So, there are a lot of teas with interesting and exotic names. The question is: Do we always know the correct way to pronounce them?

For me, the Japanese teas are easy. Rules of pronunciation there are relative the same. Once I get to the Chinese teas, or any other tonal language, I tend to lose my confidence.

Anyone have certain names they aren't sure of, or names they often hear mispronounced?

User avatar
Apr 11th, '14, 13:19
Posts: 14
Joined: Mar 11th, '14, 01:16
Location: Wisconsin, USA

Re: Teas and Language

by Aeovis » Apr 11th, '14, 13:19

I guess I'd also start by mentioning that the "Xue Long" at work is what started this. The internet tells me that Chinese name "Xue" is pronounced about how I was thinking, but since Chinese can change meaning so drastically based on intonation it's hard to say if the tea would hold exactly the same phonetics.

User avatar
Apr 11th, '14, 13:35
Posts: 14
Joined: Mar 11th, '14, 01:16
Location: Wisconsin, USA

Re: Teas and Language

by Aeovis » Apr 11th, '14, 13:35

WELL, on that note, I've found my new favorite site.

http://www.forvo.com/

It has audio for pronunciations for all sorts of words around the world.

If you're looking up a word in a language with another writing system, though, you'll want to enter in those characters rather than the romanization.

User avatar
Apr 11th, '14, 13:51
Posts: 485
Joined: Jul 19th, '13, 21:04
Location: Kentucky
Contact: Poseidon

Re: Teas and Language

by Poseidon » Apr 11th, '14, 13:51

Aeovis wrote:WELL, on that note, I've found my new favorite site.

http://www.forvo.com/

It has audio for pronunciations for all sorts of words around the world.

If you're looking up a word in a language with another writing system, though, you'll want to enter in those characters rather than the romanization.
Thanks for that. I, too, dont know mandarin so its tough. I know small things and may be able to make it through a word but its embarassingly off most of the time! :lol:

User avatar
Apr 12th, '14, 22:28
Posts: 14
Joined: Mar 11th, '14, 01:16
Location: Wisconsin, USA

Re: Teas and Language

by Aeovis » Apr 12th, '14, 22:28

Poseidon wrote:
Aeovis wrote:WELL, on that note, I've found my new favorite site.

http://www.forvo.com/

It has audio for pronunciations for all sorts of words around the world.

If you're looking up a word in a language with another writing system, though, you'll want to enter in those characters rather than the romanization.
Thanks for that. I, too, dont know mandarin so its tough. I know small things and may be able to make it through a word but its embarassingly off most of the time! :lol:
I understand. I'm excited I found this site!

I'm really disappointed that there's nothing up for any part of Lapsang Souchong. Apparently Pouchong is Pahw-chong/Pah-oo-chong so maybe the end holds the same vowels.

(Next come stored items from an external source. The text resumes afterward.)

At the ML-r²SCAN level, Cs4Na3Li9Te8 (space group C2/m) shows a ΔHf of -1.22 eV atom⁻¹.
According to ML-r²SCAN, tetragonal SrCu4Sb8 (space group I4/mmm) has a ΔHf of -0.04 eV atom⁻¹.
According to ML-r2SCAN+U+rVV10, trigonal K6Mn3Br14 (space group P3) has a ΔHf of -1.50 eV atom⁻¹.
At the ML-r2SCANh level, trigonal Hg2CdS2Se (space group P3m1) shows a ΔHf of -0.45 eV atom⁻¹.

Machine-learning estimates (not calculations)

When SrBi2F8 (space group C2/m, monoclinic) is calculated with ML-r2SCAN, the hole mass is 1.98 m_0.
When NdTlF7 (space group P21/c, monoclinic) is calculated with ML-r²SCAN+U, the hole mass is 16.6 m_0.
When C7I5CuN6S (space group P21/c, monoclinic) is calculated with ML-r²SCAN+rVV10, the hole mass is 6.3 m_0.
We ran ML-r²SCAN+U+rVV10 on Zr2Co5Tc3Br12Cl18 (space group C2/m, monoclinic) and found that its hole mass is 8.2 m_0.
When H30W3C14N3O10 (space group P21) is calculated with ML-r²SCAN+rVV10, the hole mass is 19.4 m_0.
When CdBrF (space group R-3m, rhombohedral) is calculated with ML-r²SCAN+rVV10, the hole mass is 2.12 m_0.
When AlSbO3 (space group R-3, rhombohedral) is calculated with ML-r²SCAN+rVV10, without spin-orbit coupling, averaged at 300 K, over all directions, the average effective mass of holes is 0.85 m_0.
When LaEr3S6 (space group P21/m, monoclinic) is calculated with ML-r2SCAN, the hole mass is 0.76 m_0.
When Sr2ZrSiO6 (space group R-3) is calculated with ML-r2SCAN, the hole mass is 1.93 m_0.
When CsReO4 (caesium perrhenate) (space group I41/amd, tetragonal) is calculated with ML-r2SCAN, the hole mass is 9.4 m_0.
We ran ML-r²SCAN, averaged at 300 K, over all directions on Sr5Li4Br8F6 (space group F-43m, cubic) and found that its average effective mass of holes is 4.0 m_0.
When SiOF2 (space group Pnna, orthorhombic) is calculated with ML-r²SCAN+rVV10, the hole mass is 8.3 m_0.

Approximate values from a learned model for known or invented materials.

Calculations on Na2NiF6 [P42/mnm, #136] with ML-r²SCAN+U yield an energy separation to the next conduction band of the same spin of 0.00 eV. With ML-r²SCAN+U, we obtain for CsPuSi2O7 [P4/mbm, #127] an energy separation to the next conduction band of the same spin of 0.01 eV. With ML-r2SCAN, we obtain for CuCd2(VO4)2 [P-1] an energy separation to the next conduction band of the same spin of 0.68 eV. With ML-r²SCAN+U, we obtain for NiMn2Mo3(PO4)6 [R3, #146] an energy separation to the next conduction band of the same spin of 0.03 eV. With ML-r²SCAN+U, we obtain for NaMnO2 [P21/c, #14] an energy separation to the next conduction band of the same spin of 0.05 eV. Calculations on Mg3Co3Sb2W2O17 [C2/c, #15] with ML-r²SCAN+U yield an energy separation to the next conduction band of the same spin of 0.04 eV. With ML-r2SCAN, we obtain for Sr2Cu3F10 [C2/m, #12] an energy separation to the next conduction band of the same spin of 0.02 eV. With ML-r2SCAN, we obtain for Au9GdSi4Se12 [C2] an energy separation to the next conduction band of the same spin of 0.16 eV. With ML-r2SCAN, we obtain for In2SbCrSe6 [C2/c, #15] an energy separation to the next conduction band of the same spin of 0.03 eV. With ML-r²SCAN+U, we obtain for K5V3N6 [P3121, #152] an energy separation to the next conduction band of the same spin of 0.03 eV. With ML-r²SCAN+U, we obtain for NiFe2SiO6 [Pbca, #61] an energy separation to the next conduction band of the same spin of 0.00 eV. Calculations on Rb2BaNiF6 [I4/mmm, #139] with ML-r²SCAN+U yield an energy separation to the next conduction band of the same spin of 0.05 eV. Calculations on Ge3Mo2O9 [P4/ncc, #130] with ML-r²SCAN+U+rVV10 yield an energy separation to the next conduction band of the same spin of 0.08 eV. Calculations on MnSc3O6 [R-3] with ML-r2SCAN yield an energy separation to the next conduction band of the same spin of 0.02 eV. With ML-r2SCAN, we obtain for Sr6Dy2Co2Pb2O15 [P1] an energy separation to the next conduction band of the same spin of 0.58 eV. With ML-r²SCAN+rVV10, we obtain for Li2NpSnBr8 [P-1] an energy separation to the next conduction band of the same spin of 0.05 eV.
ML estimates (not simulated directly)

formula	space group	case	functional	remark	result
Ag2InAlTe4	I-4	Mg on In's site	ML-DD-RSH-CAM	further charges may be stable	transition level above valence band (0/-1) 0.03 eV
interface of YSc$_{0.25}$In$_{0.75}$O$_{3}$ with SrTi$_{0.75}$Ge$_{0.25}$O$_{3}$ grown on SrTiO$_{3}$(001)	-	-	an ML model of a dielectric-dependent hybrid+SOC	this method failed a lab check	hole barrier from the first layer into the second -0.08 eV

Estimates, from a fitted model

Columns: ML-estimated formation enthalpy [eV/at.]; ML-estimated Debye characteristic temperature [K]
Sr₂H₃Br [P3̄m1], -1.11 308
HoZr13, -0.06 260
OsBr2O [Immm], -0.62 179
Ba₄O₃, -2.39 174
TbAgSn, -0.61 268
ordered SmGa₃Te₁.₅Se₄.₅, -1.02 209
Ti₃V₆Pd₁₄Se₄S₁₈, -0.76 275
C₆Br₆, 0.10 168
A fitted model's guesses for possibly hypothetical materials (not calculations).

Task: estimate the ML-r2SCAN+rVV10 with HSE06 band edges result for hexagonal C(0001) on hexagonal CdSe(0001)A (remark: this method failed a lab check).
Answer: Schottky barrier height for electrons 0.25 eV

Task: estimate the ML-r2SCAN+rVV10 with HSE06 band edges result for Fddd TiSi2(111) on P21/m TiS3(001) (remark: this method failed a lab check).
Answer: Schottky barrier height for electrons 0.24 eV

Q: What does ML-r2SCAN+rVV10 with HSE06 band edges give for TmIn3(100) on SrCuAs(0001) (remark: this method failed a lab check; 4f levels left out)?
A: The Schottky barrier height for electrons is 0.70 eV.

Task: estimate the ML-r2SCAN+rVV10 with HSE06 band edges result for P63/mmc Mg(0001) on F-43m InAs(110) (remark: this method failed a lab check).
Answer: Schottky barrier height for electrons -0.46 eV

Task: estimate the ML-r2SCAN+rVV10 with HSE06 band edges result for Pd(100) on CuBS2(110) (remark: this method failed a lab check).
Answer: Schottky barrier height for electrons 1.50 eV

Task: estimate the ML-r2SCAN+rVV10 with HSE06 band edges result for TmAu(110) on Ba2In2O5(100) (remark: this method failed a lab check; 4f levels left out).
Answer: Schottky barrier height for electrons 0.09 eV

Task: estimate the ML-r2SCAN+rVV10 with HSE06 band edges result for P-3m1 Ta2C(0001) on C2/m As2Te3(001) (remark: this method failed a lab check).
Answer: Schottky barrier height for electrons 0.07 eV

Q: What does ML-r2SCAN+rVV10 with HSE06 band edges give for Ir(111) on Cu2ZnGeS4(110) (remark: this method failed a lab check)?
A: The Schottky barrier height for electrons is 0.70 eV.

Q: What does ML-r2SCAN+rVV10 with HSE06 band edges give for Mo2C(010) on Li2S(110) (remark: this method failed a lab check)?
A: The Schottky barrier height for electrons is 1.37 eV.

Task: estimate the ML-r2SCAN+rVV10 with HSE06 band edges result for Pm-3m ScAl3(100) on P-62m SrAs(10-10) (remark: this method failed a lab check).
Answer: Schottky barrier height for electrons -0.12 eV

Q: What does ML-r2SCAN+rVV10 with HSE06 band edges give for Ti(10-11) on CeO2(111) (remark: this method failed a lab check)?
A: The Schottky barrier height for electrons is 0.71 eV.

Q: What does ML-r2SCAN+rVV10 with HSE06 band edges give for WN(0001) on RuGa2(010) (remark: this method failed a lab check)?
A: The Schottky barrier height for electrons is 0.69 eV.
Learned estimates of DFT results:

At the ML-r2SCAN+rVV10 with HSE06 band edges level, the trigonal GeO<sub>2</sub>(10-10)/cubic BaO(100) heterointerface shows a valence band offset (GeO<sub>2</sub> relative to BaO) of -2.30 eV. At the ML-r²SCAN level, Ni<sub>13</sub>Y<sub>3</sub>B<sub>2</sub> [#191] shows a formation enthalpy of -0.40 eV/atom.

Estimates, from a fitted model

Columns: ML-estimated energy gap [eV]; ML-estimated total thermal conductivity [W/m·K]
Ni0.36Fe0.64O: 2.53 7.1
FeZn2PO6: 2.62 4.04
Hg7.5As4V0.18Cl5.82: 1.69 0.55
AlN0.97Sb0.03: 4.93 42.7
Cd0.97Zn0.03SnAs2: 0.28 5.4
W6PdCl4O29: 2.53 2.13
Al4Be5Te4Se7: 3.00 5.5
Cu1.8Ag0.2ZnSnSe4: 1.00 2.44
P2Au: 1.04 2.69
NaSnSbSe4: 1.45 0.64
BaSn0.95Si0.05O3: 3.25 7.3
AsPPd0.9Rh0.1: 0.53 7.0
SMo2Se3: 1.65 24.7
SnCdEuS4: 2.22 1.27
Ba0.85Sr0.15NClO3: 4.49 1.42
Lu0.74Dy0.26VO4: 3.65 6.3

* NaMg3(HPO4)2(PO4) (C2/c): ML-r2SCAN mh* (DOS) 9.9 mₑ
* In₂Sr₄Te₂S₅ (R3c): ML-r²SCAN+rVV10 specific heat cv at 298 K 0.308 kJ/(kg K)
* C₁₈H₃₀Ag₆N₄O₁₈V₂ (P1̄): ML-r²SCAN+rVV10 shifted to the HSE06 gap n(589 nm) 1.82
* Co₃Pd₅ (Cmmm): ML-r2SCAN reflectance at 450 nm 63.3 %
* Cu3Mg2O8 (P-1): ML-r²SCAN+U shifted to the HSE06 gap long-wavelength refractive index 2.67
* CdS (P63mc), neutral S vacancy, S-rich: ML-r2SCAN unrelaxed defect formation energy 3.79 eV
* Ca₂Mg₁₅Sr₂ (R3̄m): ML-r2SCAN reflectance at 450 nm 77.6 %
* Zn₃NiBa (Pm3̄m): ML-r2SCAN ε2 at 3 eV excluding the intraband (Drude) term 14.2
* Nb4MgIr5 (P4/mmm): ML-r2SCAN ε2 at 633 nm 26.2
* Ba₂Y₄In₅SnGe₃Au₄ (Pmmm): ML-r2SCAN mean sound velocity vm 2.34 km/s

That one I was fairly confident about the first part at least, until a woman at Fava corrected me. Which I'd probably have run with if not for the fact I wound up explaining tea to her, and she insisted that a blend could only be made by brewing the teas separately-- So I can't help but question her authority on the matter.

User avatar
Apr 12th, '14, 23:05
Posts: 2044
Joined: Jan 11th, '07, 20:47
Location: Los Angeles, CA

Re: Teas and Language

by wyardley » Apr 12th, '14, 23:05

Aeovis wrote: I'm really disappointed that there's nothing up for any part of Lapsang Souchong. Apparently Pouchong is Pahw-chong/Pah-oo-chong so maybe the end holds the same vowels.
Pouchong is just another romanization of baozhong. In Mandarin, it's bāo zhǒng.

Lapsang Souchong... that's a more complicated one, but it's probably a romanization of the Fujian language.
http://teadrunk.org/topic/69/what-is-lapsang/
But generally, in Mandarin, you'd say zhèng shān xiǎo zhǒng (even though 'lapsang' probably refers to something else - in the article I referenced in my post above, it's supposed to sound like 'pine smoke' in Fujian language).
http://babelcarp.org/babelcarp/babelcar ... nxiaozhong

(prounouncing Pinyin is another matter, about which there's plenty of resources online e.g., http://www.ctcfl.ox.ac.uk/pinyin_notes.htm) If you look up the characters on sites like nciku, you can often hear a recording of the sound.

Apr 13th, '14, 16:20
Posts: 51
Joined: Nov 29th, '12, 18:14
Location: Oslo

Re: Teas and Language

by ole » Apr 13th, '14, 16:20

I order most of my Chinese teas online, the few times I'm buying tea in a brick and mortar store I try to use their English names to avoid confusion :lol:

User avatar
Apr 14th, '14, 08:53
Posts: 445
Joined: Mar 25th, '13, 23:03
Location: Lexington Park, Maryland

Re: Teas and Language

by MEversbergII » Apr 14th, '14, 08:53

I certainly fake it...even when I get Google translate to give it in Chinese, I still don't always remember it.

M.

Apr 14th, '14, 15:05
Posts: 156
Joined: Jan 13th, '13, 11:46

Re: Teas and Language

by thirst » Apr 14th, '14, 15:05

For Mandarin pronunciation, go to Google Translate, select Chinese, write in pinyin, click on the suggested hanzi (Chinese characters), and finally click on the »listen« button. Don’t click on the »listen button« before you’ve selected a set of hanzi; the result will be unusable.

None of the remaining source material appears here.